• [ACTION ITEM]: Where a line in the material below has the string "held", please report it.

═══ LISTED RECORDS ═══

Relaxed structures: Ti2ZrCN2

One point defect at a time was put into Ti2ZrCN2: N-on-C antisite; Ti vacancy (next to 4 C and 2 N). The perfect cell has 30 atoms. Its lattice was held, and the atoms relaxed.

A neutral N-on-C antisite in Ti2ZrCN2 (I4mm), 30-atom cell, relaxed in r2SCAN (VASP):
{"group": "I4", "cell": {"a": 6.952, "c": 13.336}, "sites": [["C", "8c", 0.1006, 0.3005, 0.7288], ["N", "2a", 0, 0, 0.2287], ["N", "2a", 0, 0, 0.5681], ["N", "2a", 0, 0, 0.9041], ["N", "8c", 0.0993, 0.2992, 0.07], ["N", "8c", 0.0996, 0.2991, 0.4021], ["Ti", "2a", 0, 0, 0.0756], ["Ti", "2a", 0, 0, 0.7265], ["Ti", "8c", 0.0992, 0.2996, 0.5742], ["Ti", "8c", 0.1032, 0.3033, 0.2266], ["Zr", "2a", 0, 0, 0.3966], ["Zr", "8c", 0.0997, 0.2997, 0.8985]]}

A neutral N-on-C antisite in Ti2ZrCN2 (I4mm), 30-atom cell, relaxed in PBEsol (VASP):
{"group": "I4", "cell": {"a": 6.903, "c": 13.21}, "sites": [["C", "8c", 0.1004, 0.3004, 0.7286], ["N", "2a", 0, 0, 0.2285], ["N", "2a", 0, 0, 0.5687], ["N", "2a", 0, 0, 0.9035], ["N", "8c", 0.0995, 0.2994, 0.0705], ["N", "8c", 0.0997, 0.2992, 0.4017], ["Ti", "2a", 0, 0, 0.0747], ["Ti", "2a", 0, 0, 0.727], ["Ti", "8c", 0.0994, 0.2996, 0.5732], ["Ti", "8c", 0.1024, 0.3025, 0.2271], ["Zr", "2a", 0, 0, 0.3971], ["Zr", "8c", 0.0997, 0.2997, 0.8991]]}

A neutral Ti vacancy (next to 4 C and 2 N) in Ti2ZrCN2 (I4mm), 30-atom cell, relaxed in r2SCAN (VASP):
{"group": "I4", "cell": {"a": 6.952, "c": 13.336}, "sites": [["C", "2a", 0, 0, 0.6269], ["C", "8c", 0.103, 0.3098, 0.1275], ["N", "2a", 0, 0, 0.3156], ["N", "2a", 0, 0, 0.9625], ["N", "8c", 0.1002, 0.3004, 0.8001], ["N", "8c", 0.1035, 0.3006, 0.4709], ["Ti", "2a", 0, 0, 0.4746], ["Ti", "8c", 0.094, 0.2919, 0.9775], ["Ti", "8c", 0.1074, 0.3003, 0.6266], ["Zr", "2a", 0, 0, 0.7947], ["Zr", "8c", 0.0986, 0.2978, 0.2971]]}

A neutral Ti vacancy (next to 4 C and 2 N) in Ti2ZrCN2 (I4mm), 30-atom cell, relaxed in PBEsol (VASP):
{"group": "I4", "cell": {"a": 6.903, "c": 13.21}, "sites": [["C", "2a", 0, 0, 0.627], ["C", "8c", 0.1025, 0.3082, 0.1273], ["N", "2a", 0, 0, 0.315], ["N", "2a", 0, 0, 0.9637], ["N", "8c", 0.1001, 0.3001, 0.7999], ["N", "8c", 0.1029, 0.3003, 0.4711], ["Ti", "2a", 0, 0, 0.4741], ["Ti", "8c", 0.0948, 0.2928, 0.976], ["Ti", "8c", 0.1073, 0.3004, 0.6271], ["Zr", "2a", 0, 0, 0.7953], ["Zr", "8c", 0.0987, 0.2979, 0.2979]]}
Relaxed structures: SnS on GeBi2Te4

In the stack, the two sheets are strained by up to about 3% to share a cell.

The stack (Bi26Ge13S24Sn24Te52), relaxed in r2SCAN+rVV10:
139
Lattice="15.4249 0 0 -7.4098 13.5286 0 0 0 31.3454" pbc="T T F"
Te 11.304 1.009 6.983
Te 7.175 2.051 6.984
Te 3.046 3.093 6.984
Te -1.085 4.132 6.984
Te 10.21 5.174 6.985
Te 6.083 6.214 6.983
Te 1.953 7.254 6.984
Te -2.177 8.295 6.984
Te 9.119 9.338 6.982
Te 4.99 10.377 6.981
Te 0.86 11.415 6.983
Te -3.269 12.458 6.983
Te 8.025 13.5 6.983
Bi 2.389 0.685 8.733
Bi 13.687 1.727 8.73
Bi 9.556 2.769 8.731
Bi 5.426 3.81 8.732
Bi 1.3 4.85 8.731
Bi -2.831 5.891 8.731
Bi 8.464 6.934 8.735
Bi 4.336 7.971 8.734
Bi 0.205 9.012 8.73
Bi -3.927 10.053 8.733
Bi 7.369 11.091 8.734
Bi 3.24 12.133 8.728
Bi -0.893 13.174 8.731
Te 8.912 0.343 10.846
Te 4.782 1.384 10.843
Te 0.648 2.424 10.847
Te 11.944 3.465 10.848
Te 7.816 4.507 10.843
Te 3.682 5.548 10.841
Te -0.447 6.584 10.846
Te 10.847 7.628 10.843
Te 6.72 8.676 10.842
Te 2.592 9.707 10.845
Te -1.539 10.746 10.843
Te -5.667 11.794 10.843
Te 5.629 12.832 10.849
Ge 0.001 0.002 12.488
Ge 11.284 1.051 12.49
Ge 7.166 2.082 12.499
Ge 3.048 3.122 12.504
Ge -1.086 4.173 12.498
Ge 10.199 5.208 12.497
Ge 6.069 6.235 12.508
Ge 1.946 7.291 12.506
Ge -2.178 8.325 12.512
Ge 9.104 9.352 12.501
Ge 4.965 10.406 12.492
Ge 0.841 11.449 12.51
Ge -3.276 12.478 12.504
Te 5.43 3.838 14.145
Te -0.889 13.177 14.147
Te 2.397 0.701 14.153
Te 13.683 1.741 14.165
Te 9.557 2.782 14.161
Te 1.297 4.864 14.163
Te -2.838 5.902 14.171
Te 8.458 6.955 14.157
Te 4.325 7.981 14.162
Te 0.186 9.018 14.158
Te -3.93 10.06 14.158
Te 7.365 11.098 14.164
Te 3.223 12.14 14.152
Bi 4.783 1.393 16.249
Bi 0.64 2.435 16.244
Bi 5.603 12.83 16.244
Bi 8.904 0.345 16.276
Bi 11.939 3.472 16.276
Bi 7.821 4.523 16.272
Bi 3.691 5.569 16.279
Bi -0.448 6.603 16.289
Bi 10.847 7.645 16.286
Bi 6.715 8.687 16.285
Bi 2.578 9.722 16.284
Bi -1.543 10.762 16.287
Bi -5.68 11.798 16.253
Te 15.394 0.023 17.994
Te 11.278 1.057 18.03
Te 7.168 2.128 18.022
Te 3.05 3.135 18.005
Te -1.092 4.181 18.034
Te 10.191 5.234 18.042
Te 6.074 6.266 18.046
Te 9.089 9.413 18.044
Te 4.939 10.439 18.037
Te -3.288 12.552 18.023
Te 1.936 7.316 18.054
Te -2.201 8.358 18.056
Te 0.831 11.478 18.052
Sn 6.293 1.168 21.408
Sn 12.132 2.328 21.404
Sn 2.48 3.45 21.444
Sn 8.322 4.555 21.37
Sn -1.301 5.699 21.4
Sn 4.509 6.819 21.379
Sn 10.341 7.925 21.392
Sn 0.713 9.065 21.373
Sn 6.541 10.199 21.403
Sn -3.101 11.303 21.432
Sn 2.725 12.458 21.377
Sn 0.507 0.066 21.477
S 3.039 0.849 21.765
S 8.822 1.972 21.764
S -0.777 3.106 21.793
S 5.018 4.228 21.754
S 10.836 5.349 21.806
S 1.215 6.479 21.793
S 7.03 7.611 21.769
S -2.58 8.722 21.819
S 3.224 9.867 21.765
S 9.055 10.995 21.778
S -0.583 12.109 21.772
S 5.238 13.26 21.764
S 11.726 2.541 23.95
S 7.924 4.795 23.913
S 4.118 7.052 23.931
S 9.927 8.177 23.925
S 0.312 9.306 23.92
S 6.121 10.435 23.941
S 2.314 12.688 23.918
S 0.114 0.288 24.019
S 5.928 1.419 23.955
S 2.12 3.671 24.001
S -1.693 5.922 23.95
S -3.488 11.565 23.969
Sn 3.413 0.624 24.318
Sn 9.214 1.744 24.312
Sn -0.398 2.883 24.344
Sn 5.414 4.004 24.308
Sn 11.225 5.128 24.344
Sn 1.613 6.257 24.34
Sn 7.421 7.375 24.315
Sn 3.616 9.631 24.318
Sn 9.425 10.76 24.324
Sn -0.189 11.887 24.317
Sn 5.609 13.021 24.321
Sn -2.186 8.504 24.351

Relaxed structures: Hf4CN3

One point defect at a time was put into Hf4CN3: C vacancy; N-on-C antisite; Hf vacancy (next to 6 N). The perfect cell has 32 atoms. Its lattice was held, and the atoms relaxed.

A neutral Hf vacancy (next to 6 N) in Hf4CN3 (Pm-3m), 32-atom cell, relaxed in r2SCAN (VASP):
{"group": "Im-3m", "cell": {"a": 9.083}, "sites": [["C", "8c", 0.25, 0.25, 0.25], ["Hf", "6b", 0, 0, 0.5], ["Hf", "24h", 0, 0.2464, 0.2464], ["N", "12d", 0, 0.25, 0.5], ["N", "12e", 0, 0, 0.2601]]}

A neutral Hf vacancy (next to 6 N) in Hf4CN3 (Pm-3m), 32-atom cell, relaxed in PBEsol (VASP):
{"group": "Im-3m", "cell": {"a": 9.038}, "sites": [["C", "8c", 0.25, 0.25, 0.25], ["Hf", "6b", 0, 0, 0.5], ["Hf", "24h", 0, 0.2467, 0.2467], ["N", "12d", 0, 0.25, 0.5], ["N", "12e", 0, 0, 0.2587]]}

Relaxed structures: SrCaF4

One point defect at a time was put into SrCaF4: Ca vacancy; Sr vacancy. The perfect cell has 48 atoms. Its lattice was held, and the atoms relaxed.

A neutral Ca vacancy in SrCaF4 (P4/mmm), 48-atom cell, spin-polarized, relaxed in PBEsol:
{"group": "I4/mmm", "cell": {"a": 11.162, "c": 11.235}, "sites": [["Ca", "2b", 0, 0, 0.5], ["Ca", "4c", 0, 0.5, 0], ["Ca", "8h", 0.246, 0.246, 0.5], ["F", "16m", 0.1237, 0.1237, 0.3806], ["F", "16m", 0.1411, 0.1411, 0.1262], ["F", "32o", 0.121, 0.375, 0.3811], ["Sr", "16n", 0, 0.2492, 0.2473]]}

A neutral Sr vacancy in SrCaF4 (P4/mmm), 48-atom cell, spin-polarized, relaxed in PBEsol:
{"group": "I4/mmm", "cell": {"a": 11.162, "c": 11.235}, "sites": [["Ca", "16n", 0, 0.2488, 0.2515], ["F", "16m", 0.1264, 0.1264, 0.373], ["F", "16m", 0.1285, 0.1285, 0.1424], ["F", "32o", 0.1244, 0.3748, 0.131], ["Sr", "2b", 0, 0, 0.5], ["Sr", "4c", 0, 0.5, 0], ["Sr", "8h", 0.2449, 0.2449, 0]]}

═══

• [RESPONSE]:
One point defect at a time was put into Ti2ZrCN2: N-on-C antisite; Ti vacancy (next to 4 C and 2 N). The perfect cell has 30 atoms. Its lattice was held, and the atoms relaxed.
One point defect at a time was put into Hf4CN3: C vacancy; N-on-C antisite; Hf vacancy (next to 6 N). The perfect cell has 32 atoms. Its lattice was held, and the atoms relaxed.
One point defect at a time was put into SrCaF4: Ca vacancy; Sr vacancy. The perfect cell has 48 atoms. Its lattice was held, and the atoms relaxed.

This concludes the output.